4) Note the next-hop associated with the tag you identified in step 3. Open a command prompt on the next-hop and repeat step 3. Continue until you reach a "pop tag" for the terminating PE.
5) Check for Router-ID failures. LDP design can be picky that the mask in the routing table and the mask in the label match. This is most commonly an issue when OSPF is used as the MPLS IGP; if your router ID is based off a loopback that is other than a /32.  If this is the case, either change your loopback address to a /32 (if permitted), or change your ospf network type to point-to-point so that the label mask and the OSPF mask match.  Also, this can sometimes be an issue with summarized routes in other protocols (such as EIGRP), so be on the lookout there.
6) As a final check, be sure to see if cost-community was disabled on the PE routers. It's possible to perform traffic engineering against the prefixes if it's been disabled, and then who knows what path your traffic might be taking?  On the PEs, sh run | i cost-community. Cost community is on by default. and you want it left on. This command should show nothing if it is enabled, if it's disabled you will find bgp bestpath cost-community ignore in the config.
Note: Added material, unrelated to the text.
DFT results

| formula | system | theory | remark | F binding energy for a Fermi level at the top of the Si valence band, measured from interstitial F lying 7.8 Å into the Si (positive means bound) [eV] | E_bind w.r.t. interstitial F lying 7.8 Å into the Si (mid-gap Fermi energy in Si, positive for exothermic binding) [eV] | binding energy relative to interstitial F at a depth of 7.8 Å in the Si (positive if bound) with the Fermi level at the Si conduction band minimum [eV] |
|---|---|---|---|---|---|---|
| Si dangling bond (backed by two O and one Si) with added F near the interface of SiO2 on Si(110) | d_int = 1.4 Å (in a-SiO2, from interface #1) | r2SCAN meta-GGA | one site in one model; the site was built around H, so may be tight; a lower structure may be missing; not checked against measurements | 3.34 | 4.01 | 4.01 |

Now let's walk through the scenarios that these verifications above can save you from.

1) Validate the problem: ping <problem IP>

This should be obvious, but I actually proctor a private TS test, and I'm amazed the number of people that don't check what I put in front of them. In rare circumstances, sometimes the solution can be derived just from verifying the issue.  And in a TS lab, you need to be sure you didn't somehow fix the problem at some other point.
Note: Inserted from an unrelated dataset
Ga4Al3P3Sb4 (R3m), +6.75% shear strain between [0001] and [1-100] by PBEsol → lowest optical phonon frequency at Γ (imaginary shown as negative) 28.04 cm⁻¹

addition OsO4(g) + H2O(g) → OsO3(OH)2(g); ωB97X-D3(BJ); q_Hirshfeld(Os) in the product: 0.93 e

2) Find out if the problem is unidirectional.  Run "debug ip icmp" on both the source and the destination.  Ping both ways.  If you're taking an INE lab, be sure logging is on too: logging con 7 and logging on.

This is very important - so you "can't ping" the destination.  Do you know if your echo request isn't making it from origination to destination, or that the echo reply isn't making it from destination to origination? Don't waste time debugging the wrong flow. Quite regularly only one direction is failing.

3) From the originating router, run "sh ip route <problem IP>" and "sh ip cef <problem IP>". Sometimes some other route in the table is defeating the MPLS route on AD or, worse, more specific IP range.  That makes it not an MPLS problem, and is out of scope for this post.

This is easy to overlook.  You may have the route in both BGP, and the MPLS labels can be in good shape, but you're only getting a /24 across the MPLS VPN, and you're getting a bogus /32 route for the destination that leads nowhere, injected by your IGP from a router behind you. Your packet is going the wrong direction.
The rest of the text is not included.